Opinion

Why India must not join the West in demonising Russia

India has had strong traditional ties with Russia. After the break-up of the Soviet Union and the emergence of Ukraine as an independent country, India has had friendly ties with it. Our relations with Russia have, of course, a historical depth, which is lacking in our ties with Ukraine. This has to condition our thinking and policies in the current Russia-Ukraine conflict.

The issue of a security architecture in Europe based on the West’s strategy of expanding NATO eastwards or one responding to Russia’s concept of “indivisible security” has been of concern to India only to the extent that US/EU-Russia tensions leading to the imposition of a series of sanctions on Russia by the West have presented challenges to our diplomacy. We have had to protect our national interest by steering our way through, on the one hand, expanding ties with the US and strong ties with major European powers, and, on the other, our “time-tested” trustworthy ties with Russia.

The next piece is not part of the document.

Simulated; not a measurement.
{"material": "LuCu5", "space_group": "F-43m (216)", "method": "Plane-wave PAW DFT in our DFT code, on a perfect, fully ordered crystal, which may really be disordered, or stable only at another pressure or temperature. The main method, r²SCAN, relaxed it at 0 K within its space group, and searched its primitive cell for a lower electronic or magnetic state. Its Fermi surface is in r²SCAN, PBEsol, LAK (the meta-GGA of Lebeda, Aschebrock and Kümmel), HSE06 and r²SCAN with spin–orbit coupling, all from that structure and any moments, with no further search. Spin–orbit coupling is left out unless it's named. The interpolated bands were cut into sheets at a row of energies, for a thermal mean at 295 K, and Chambers's formula was summed over the electrons' semiclassical orbits on them, without magnetic breakdown. Except in any section on phonons, the scattering isn't calculated. Every state is assumed to have either the same mean free path λ or the same relaxation time, whose size then cancels from the weak-field Hall coefficient. In r²SCAN, PBEsol, LAK, HSE06 and r²SCAN with spin–orbit coupling the sheets are the program's coarser ones, since the run with the usual ones failed.", "definitions": "The Hall tensor R is that of E = (R B) × J, and is negative for electrons. Its mean is a third of its trace. The Hall density is 1/|eR|, from that mean, and counts the carriers only for a single round pocket. ρλ is the resistivity times an equal path, and its mean is that of the mean conductivity. The Hall mobility is the size of the mean R over the mean resistivity, so in an anisotropic metal it mixes directions. It's left out where the anisotropy is extreme, or puts it above the mobility for every choice of axes. The ballistic conductance is per area of the named plane. x lies along a, y in the plane of a and b, and z at right angles to both.", "tests": "Our tests, as shares of a Hall tensor's largest component (or of 0.5e-10 m³/C, if that is more), for assumed scattering: in the main method, finer meshes and sheets moved 4,153 metals' tensors at 0 K by a median 0.2%, nine in ten by 1% or less, and the worst by 56%. Coarser sheets, which stand in where the usual ones fail, moved about 60 mostly small cells' at 295 K by a median of under 1% (the larger ones' by under 2%), and by up to 13%, but for 145% in the most anisotropic. In PBEsol, VASP with BoltzTraP2 repeated 128 cells of up to 8 atoms within a median 3% for equal paths and 5% for equal times, though a tenth were over about 20% off, and the worst 74%. The finer settings moved the mean transverse magnetoresistance at 100 T nm by a median 0.3% of itself and up to 10%, and the coarser ones by up to 7%, where it's over 0.001%. HSE06's k-mesh is twice as coarse as the others', and neither it nor the phonons' meshes were tested.", "lab_check": "Our Hall coefficients missed their lab check, which was fixed beforehand for equal paths. In 15 nonmagnetic compounds at room temperature, two of them silicides and none an aluminide, the main method's differed from the measured ones by a median 61%, with one sign wrong, and 5 of 14 elements' signs were wrong too. For equal times the compounds' differed by 56%, with no sign wrong. With the phonons' own scattering they differed by 39%, with no sign wrong, in the 14 that gave a value. Most of the measurements are of films or were read off figures, and three doubtful ones were left out. Other studies of three of our worst misses, which we looked for only afterwards, differ from those used by up to tenfold and lie nearer to ours, so these figures may overstate our errors up to twofold.", "doubts": ["Some of these results are doubtful; see the notes after them."], "with_the_phonons'_scattering": "Its phonons weren't calculated, so its stability is unchecked too.", "Hall_coefficient_at_295_K_for_assumed_scattering_1e-10_m3_C": {"r²SCAN": {"equal_mean_free_paths": 0.729, "equal_relaxation_times": 1.98}, "PBEsol": {"equal_mean_free_paths": 0.994, "equal_relaxation_times": 2.79}, "LAK": {"equal_mean_free_paths": 0.937, "equal_relaxation_times": 2.2}, "HSE06": {"equal_mean_free_paths": 0.783, "equal_relaxation_times": 1.92}, "r²SCAN with spin–orbit coupling": {"equal_mean_free_paths": 0.014, "equal_relaxation_times": 1.81}}, "its_mean_for_equal_paths": {"sign": "It's within 0.05e-10 m³/C of zero in at least one method, so its sign is unsure.", "range_across_methods_1e-10_m3_C": 0.98, "as_percent_of_their_mean_size": 140.0}, "from_that_mean": {"r²SCAN": {"sign": "as of holes", "Hall_density_1e22_per_cm3": 8.57, "Hall_density_per_atom": 1.17, "Hall_mobility_for_each_nm_of_path_cm2_V_s": 0.549}, "PBEsol": {"sign": "as of holes", "Hall_density_1e22_per_cm3": 6.28, "Hall_density_per_atom": 0.861, "Hall_mobility_for_each_nm_of_path_cm2_V_s": 0.688}, "LAK": {"sign": "as of holes", "Hall_density_1e22_per_cm3": 6.66, "Hall_density_per_atom": 0.913, "Hall_mobility_for_each_nm_of_path_cm2_V_s": 0.706}, "HSE06": {"sign": "as of holes", "Hall_density_1e22_per_cm3": 7.97, "Hall_density_per_atom": 1.09, "Hall_mobility_for_each_nm_of_path_cm2_V_s": 0.646}}, "by_band_in_r²SCAN_for_equal_paths": {"about": "The bands near the Fermi level, upwards in energy, but for those with next to no part. Two that a screw axis sticks together on a face of the zone count as one.", "bands": [{"percent_of_the_conductivity": 0.1, "part_of_the_mean_Hall_coefficient_1e-10_m3_C": 0.143}, {"percent_of_the_conductivity": 48.5, "part_of_the_mean_Hall_coefficient_1e-10_m3_C": 4.02}, {"percent_of_the_conductivity": 51.3, "part_of_the_mean_Hall_coefficient_1e-10_m3_C": -3.43}]}, "magnetoresistance": {"about": "The rise of the resistivity in a field, in % and to no finer than 0.001, for equal paths. It depends only on the field times the path. A mean is over fields and currents along x, y and z. These values have no lab check.", "transverse_mean": {"r²SCAN": {"100 T nm": 3.9, "1000 T nm": 71.0}, "PBEsol": {"100 T nm": 4.4, "1000 T nm": 79.0}, "LAK": {"100 T nm": 3.9, "1000 T nm": 71.0}, "HSE06": {"100 T nm": 3.5, "1000 T nm": 64.0}, "r²SCAN with spin–orbit coupling": {"100 T nm": 4.0, "1000 T nm": 73.0}}, "longitudinal_mean": {"r²SCAN": {"100 T nm": 2.0, "1000 T nm": 31.0}, "PBEsol": {"100 T nm": 2.4, "1000 T nm": 36.0}, "LAK": {"100 T nm": 2.0, "1000 T nm": 31.0}, "HSE06": {"100 T nm": 1.6, "1000 T nm": 29.0}, "r²SCAN with spin–orbit coupling": {"100 T nm": 1.6, "1000 T nm": 28.0}}}, "Fermi_surface": {"r²SCAN": {"rho_lambda_1e-16_ohm_m2": 13.3, "mean_speed_1e5_m_s": 4.41, "ballistic_conductance_1e15_S_m2": {"(001)": 0.543, "(110)": 0.574, "(111)": 0.562}}, "PBEsol": {"rho_lambda_1e-16_ohm_m2": 14.4, "mean_speed_1e5_m_s": 4.13, "ballistic_conductance_1e15_S_m2": {"(001)": 0.501, "(110)": 0.526, "(111)": 0.518}}, "LAK": {"rho_lambda_1e-16_ohm_m2": 13.3, "mean_speed_1e5_m_s": 4.45, "ballistic_conductance_1e15_S_m2": {"(001)": 0.542, "(110)": 0.574, "(111)": 0.563}}, "HSE06": {"rho_lambda_1e-16_ohm_m2": 12.1, "mean_speed_1e5_m_s": 5.7, "ballistic_conductance_1e15_S_m2": {"(001)": 0.596, "(110)": 0.633, "(111)": 0.61}}, "r²SCAN with spin–orbit coupling": {"rho_lambda_1e-16_ohm_m2": 13.9, "mean_speed_1e5_m_s": 4.21, "ballistic_conductance_1e15_S_m2": {"(001)": 0.52, "(110)": 0.55, "(111)": 0.537}}}, "at_0_K": {"Hall_coefficient_1e-10_m3_C": {"r²SCAN": {"equal_mean_free_paths": 0.643, "equal_relaxation_times": 2.49}}, "largest_change_of_a_component_with_finer_meshes_and_sheets_in_r²SCAN": {"equal_mean_free_paths": {"1e-10_m3_C": 0.005, "percent_of_the_largest_component": 0.8}, "equal_relaxation_times": {"1e-10_m3_C": 0.013, "percent_of_the_largest_component": 0.5}}}, "copper_calculated_likewise": {"Hall_coefficient_at_295_K_1e-10_m3_C": {"with_the_phonons'_scattering": {"r²SCAN": -0.399, "PBEsol": -0.389, "RPBE": -0.477}, "equal_mean_free_paths": {"r²SCAN": -0.357, "PBEsol": -0.358, "LAK": -0.35, "HSE06": -0.375}, "equal_relaxation_times": {"r²SCAN": -0.452, "PBEsol": -0.453, "LAK": -0.444, "HSE06": -0.472}}, "transverse_magnetoresistance_at_100_T_nm_percent": {"r²SCAN": 0.027, "PBEsol": 0.027, "LAK": 0.027, "HSE06": 0.028}}, "structure_in_r²SCAN": {"conventional_cell": {"lengths_A": [6.9029, 6.9029, 6.9029], "angles_deg": [90.0, 90.0, 90.0]}, "primitive_vectors_A": [[0.0, 3.4515, 3.4515], [3.4515, 0.0, 3.4515], [3.4515, 3.4515, 0.0]], "fractional_sites": [["Lu", 0.0, 0.0, 0.0], ["Cu", 0.25, 0.25, 0.25], ["Cu", 0.624, 0.624, 0.624], ["Cu", 0.624, 0.624, 0.1281], ["Cu", 0.624, 0.1281, 0.624], ["Cu", 0.1281, 0.624, 0.624]]}, "notes_on_the_results": {"doubts": ["In HSE06 the program warned of a possible lower state, with a gap or unpaired spins, though true metals can get that warning too. None was searched for.", "In r²SCAN its bands' parts of the mean Hall coefficient for equal paths nearly cancel, so unequal scattering could change even its sign."]}, "run_times": ["r²SCAN relaxation of the crystal, with a search for lower electronic states, in our DFT code (6 atoms): 49 s on 32 vCPUs (Intel Xeon).", "r²SCAN Fermi sheets at 295 K, with their orbits in a magnetic field, in our DFT code, 2 runs (6 atoms): 45 to 93 s each on 16 vCPUs (AMD EPYC, AMD EPYC 9755).", "r²SCAN Fermi sheets at 0 K, with their orbits in a magnetic field, in our DFT code, 2 runs (6 atoms): 16 to 89 s each on 16 vCPUs (AMD EPYC 9R45, Intel Xeon).", "PBEsol Fermi sheets at 295 K, with their orbits in a magnetic field, in our DFT code, 2 runs (6 atoms): 78 to 123 s each on 16 vCPUs (Intel Xeon).", "LAK Fermi sheets at 295 K, with their orbits in a magnetic field, in our DFT code, 2 runs (6 atoms): 77 to 113 s each on 16 vCPUs (Intel Xeon).", "HSE06 Fermi sheets at 295 K, with their orbits in a magnetic field, in our DFT code, 2 runs (6 atoms): 77 to 98 s each on 16 vCPUs (AMD EPYC, AMD EPYC 9755).", "r²SCAN with spin–orbit coupling Fermi sheets at 295 K, with their orbits in a magnetic field, in our DFT code, 2 runs (6 atoms): 94 to 124 s each on 16 vCPUs (AMD EPYC, Intel Xeon)."]}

Our interests are not served by choosing sides in the current conflict between the West and Russia over Ukraine. We are not in alliance with either side and therefore have no treaty obligations to honour. Those who say we should choose sides should tell us which country has chosen sides in the decades old conflicts we have with China and Pakistan. Even our own neighbours have not, despite the power differential between us and them.

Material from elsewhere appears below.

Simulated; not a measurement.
{"formula": "Au2O3", "space_group": "Fdd2", "property": "Seebeck coefficient against doping and temperature", "of": {"carriers": "holes"}, "method": {"name": "Boltzmann equation at a constant relaxation time, on HSE06's bands with spin–orbit coupling, as our own script fitted them to its levels and r²SCAN's", "program": "The DFT code and BoltzTraP2 26.3.1"}, "notes": ["BoltzTraP2 interpolated the bands from 253 k-points that symmetry leaves distinct, and misses further points near the edges by about 3 meV.", "Each mass is that of one parabolic band with as many holes and the same conductivity or Seebeck coefficient.", "The values without an axis are for grains of all orientations side by side.", "While one sign of carrier conducts, the coefficient depends on how the relaxation time changes with energy, and not on its length. The second set of values has scattering in proportion to the density of states, which in doped crystals missed measurements by more, nearly always falling short, and sometimes had the wrong sign.", "Doping only moves the Fermi level in the static crystal's bands, which is crude at 10²¹ per cm³. Phonon drag and polarons are left out, and whether the crystal can be so doped or so heated isn't calculated.", "The remaining notes are on the crystal's structure and ground state.", "In our tests on compounds of Rh, Ir, Pd, Pt or Au with oxygen or a halogen, the gap in r²SCAN was typically 30 to 50% narrower than HSE06's, which may itself be too wide."], "caution": "Some of these results are doubtful; see the notes after them.", "values": {"net_doping_per_cm3": [1e+18, 1e+19, 1e+20, 1e+21], "seebeck_coefficient_microvolt_per_K": {"300 K": [663, 465, 274, 113], "600 K": [764, 566, 369, 182], "900 K": [813, 615, 417, 222]}, "seebeck_coefficient_with_scattering_by_density_of_states_microvolt_per_K": {"300 K": [562, 366, 180, 45], "600 K": [679, 481, 285, 106], "900 K": [743, 545, 347, 156]}, "seebeck_coefficient_by_axis_microvolt_per_K": {"a": {"300 K": [664, 466, 274, 106], "600 K": [754, 556, 359, 169], "900 K": [802, 604, 406, 211]}, "b": {"300 K": [679, 481, 291, 132], "600 K": [784, 586, 389, 200], "900 K": [826, 627, 429, 233]}, "c": {"300 K": [644, 447, 257, 97], "600 K": [750, 552, 356, 171], "900 K": [808, 610, 413, 221]}}, "conductivity_over_relaxation_time_1e18_per_ohm_m_s": {"300 K": [0.012, 0.12, 1.2, 10], "600 K": [0.0083, 0.083, 0.82, 7.2], "900 K": [0.0058, 0.058, 0.57, 5.2]}, "conductivity_over_relaxation_time_by_axis_1e18_per_ohm_m_s": {"a": {"300 K": [0.014, 0.14, 1.4, 11], "600 K": [0.0091, 0.091, 0.89, 7.6], "900 K": [0.006, 0.06, 0.59, 5.3]}, "b": {"300 K": [0.012, 0.12, 1.2, 11], "600 K": [0.0092, 0.092, 0.91, 8.5], "900 K": [0.0069, 0.069, 0.68, 6.4]}, "c": {"300 K": [0.011, 0.11, 1.1, 8.0], "600 K": [0.0067, 0.067, 0.66, 5.5], "900 K": [0.0044, 0.044, 0.44, 3.9]}}, "fermi_level_below_the_valence_band_top_eV": {"300 K": [-0.13, -0.07, 0.0, 0.08], "600 K": [-0.33, -0.21, -0.09, 0.04], "900 K": [-0.57, -0.39, -0.21, -0.02]}, "conductivity_mass_in_electron_masses": {"300 K": [2.3, 2.3, 2.3, 2.8], "600 K": [3.4, 3.4, 3.4, 3.9], "900 K": [4.9, 4.9, 4.9, 5.4]}, "seebeck_mass_in_electron_masses": {"300 K": [3.7, 3.7, 3.8, 4.2], "600 K": [4.1, 4.1, 4.1, 4.1], "900 K": [4.0, 4.0, 4.0, 3.9]}, "highest_power_factor_over_relaxation_time_1e10_W_per_m_K2_s": {"300 K": 14, "600 K": 24, "900 K": 26}, "doping_at_that_power_factor_per_cm3": {"300 K": 6e+20, "600 K": 1e+21, "900 K": 1e+21}, "seebeck_coefficient_at_that_power_factor_microvolt_per_K": {"300 K": 146, "600 K": 182, "900 K": 222}, "gap_of_these_bands_eV": 2.47}, "structure": {"cell": {"a": 10.539, "b": 12.871, "c": 3.907}, "sites": [["Au", "16b", 0.1168, 0.2045, 0], ["O", "8a", 0, 0, 0.0648], ["O", "16b", 0.0188, 0.3321, 0.1348]], "relaxed_in": "r²SCAN", "starting_structure": "a measured one from the Crystallography Open Database"}, "ground_state": {"method": "r²SCAN", "program": "dft", "energy_above_hull_meV_per_atom": 0, "magnetic_order": "none"}, "notes_on_the_results": {"notes": ["The bands are r²SCAN's, corrected by a fit to HSE06's own levels at 54 k-points. Near the edges the fit misses a point that is left out of it by about 9 meV, on average.", "The bands have a gap of 2.47 eV, against a gap of 1.27 eV in r²SCAN with spin–orbit coupling.", "Within 0.3 eV of their top, the valence bands have maxima at a point near k = (0.35, 0, 0) (2 valleys, with one spin), at a point near k = (0, 0.17, 0.39) (2 valleys, with one spin, 0.04 eV lower), at a point near k = (0, 0, 0.39) (2 valleys, with one spin, 0.04 eV lower), at a point near k = (1, 0.56, 0) (2 valleys, with one spin, 0.16 eV lower) and further off at other points. Here k is in the reciprocal axes of the conventional cell. Valleys with a barrier of under 15 meV between them count as one. Where the coupling parts the spins, a valley that is named for a point may lie beside it.", "The highest power factor is sought among the dopings of 10¹⁷ to 10²¹ per cm³ that give the coefficient the carriers' own sign, and leave the Fermi level within 0.5 eV of the gap. At 600 and 900 K it is still rising at one of those limits."], "on_the_method": {"known_error": "In our only tests with gaps over 1 eV in r²SCAN, on three oxides and TiCoSb, whose gaps reach 2.2 eV, it fell short of all 14 measured coefficients, typically by a third."}}, "run_times": {"this_property": ["r²SCAN+SOC single point with band energies, 5 runs (10 atoms, 81 k-points): from 11 s (bands at 12 k-points) to 32 s (bands at 98 k-points) on 16 vCPUs (AMD EPYC), summing to 1.7 min.", "r²SCAN+SOC single point with band energies, 2 runs (10 atoms, 81 k-points): 25 s (bands at 9 k-points) and 36 s (bands at 4 k-points) on 4 vCPUs (AMD EPYC).", "Gaussian-process model of a hybrid's correction to the bands, 4 runs: 2 to 3 s each on 4 vCPUs (AMD EPYC), summing to 10 s.", "HSE06+SOC single point with band energies, 3 runs (10 atoms, 45 k-points, light settings): from 1.8 min (bands at 12 k-points) to 2.8 min (bands at 18 k-points) on 16 vCPUs (AMD EPYC), summing to 6.9 min.", "BoltzTraP2, band interpolation and Boltzmann transport (10 atoms, 18 bands, 253 irreducible k-points): 12 s on 4 vCPUs (AMD EPYC).", "BoltzTraP2, band interpolation and search for valleys (10 atoms, 18 bands, 253 irreducible k-points): 5 s on 4 vCPUs (AMD EPYC).", "Together these used 2.4 vCPU-hours."]}}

and Nb_sv_GW at 900 eV": -6.834}}, {"distance_Å": 2.0, "all_electrons_eV": -6.685, "VASP_eV": {"V and Nb_pv at 400 eV": -6.527, "V_pv and Nb_sv at 400 eV": -6.582, "V_sv_GW and Nb_sv_GW at 900 eV": -6.695}}, {"distance_Å": 2.2, "all_electrons_eV": -5.802, "VASP_eV": {"V and Nb_pv at 400 eV": -5.785, "V_pv and Nb_sv at 400 eV": -5.765, "V_sv_GW and Nb_sv_GW at 900 eV": -5.808}}]}, "notes_on_the_results": {"doubts": ["At 0.7, 1.8 Å a coupled-cluster amplitude is over 0.25, so one determinant describes the pair poorly, and MP2 and CCSD(T) are less sure there.", "At 1.2, 1.3, 1.4, 1.5, 1.6, 1.8 Å MP2 is over 1.5 eV and over 10% from CCSD(T), so its second order isn't enough there."]}, "run_times": ["a free atom's levels in PySCF, in r²SCAN and then Hartree–Fock, to choose its frozen core, 2 runs (1 atoms): 5 to 13 s each on 16 vCPUs (AMD EPYC).", "all-electron runs of a free atom in PySCF: a search of its configurations in r²SCAN, and then LDA, PBE0, ωB97M-V, Hartree–Fock, MP2 and CCSD(T), 2 runs (1 atoms): 179 to 364 s each on 16 vCPUs (AMD EPYC).", "all-electron runs of the pair at each distance in PySCF: a search of its configurations in r²SCAN, and then LDA, PBE0, ωB97M-V, Hartree–Fock, MP2 and CCSD(T) (2 atoms): 14,302 s on 32 vCPUs (Intel Xeon).", "a search of the pair's configurations, in all-electron Hartree–Fock in PySCF (2 atoms): 2,325 s on 16 vCPUs (AMD EPYC).", "all-electron runs of a free atom in PySCF, from each high-spin filling of its s and d orbitals: r²SCAN, LDA, PBE0, ωB97M-V, Hartree–Fock, MP2 and CCSD(T), 2 runs (1 atoms): 87 to 454 s each on 16 vCPUs (Intel Xeon).", "all-electron r²SCAN single points without spin in PySCF, of the pair and its atoms (2 atoms): 172 s on 16 vCPUs (AMD EPYC)."]}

The US-China economic relationship is the biggest in the world at the bilateral level and remains so despite China designated as an adversary and the current tensions over Taiwan. The US has over many years helped build communist China that neither believes in a free economy nor free people into a major power, in preference to a democratic India. The US-China relationship continues despite the current Chinese aggression against India in Ladakh. The US has not chosen between India and Pakistan despite the latter’s involvement in terrorism against India over decades and periodic triggering of military conflicts. Europe has not chosen between India and Pakistan or India and China. It has ties with our adversaries to the degree they serve individual country or collective interests.


Russia has been more sensitive to our concerns about Pakistan but has lately expanded its options vis-a-vis Islamabad. Russia is well aware of our problems with China but has not only remained neutral on India-China issues, it has under western geopolitical and economic pressure deepened its strategic ties with China, the implications of which we cannot overlook. Ukraine, of course, has not chosen sides in our conflicts with either Pakistan or China.

If in our joint statements with western countries or Russia terrorism is condemned and, in some cases, Pakistan based terror organisations are mentioned by name, it is because both the West and Russia have deep concerns about the threat of terrorism to their own security, independently of India. They are not taking sides with India; they are accepting that a shared threat from terrorism exists. In the case of Ukraine, India and the West have no shared concern over military threats from Russia.

If moral questions are raised by the West in criticising our neutral position on the Ukraine conflict, it can be equally validly argued that moral questions are equally involved in a jihadi militaristic regime in Pakistan exporting terror to India and an expansionist, bullying autocracy in China exercising its sovereignty claims over Indian territory with military tools.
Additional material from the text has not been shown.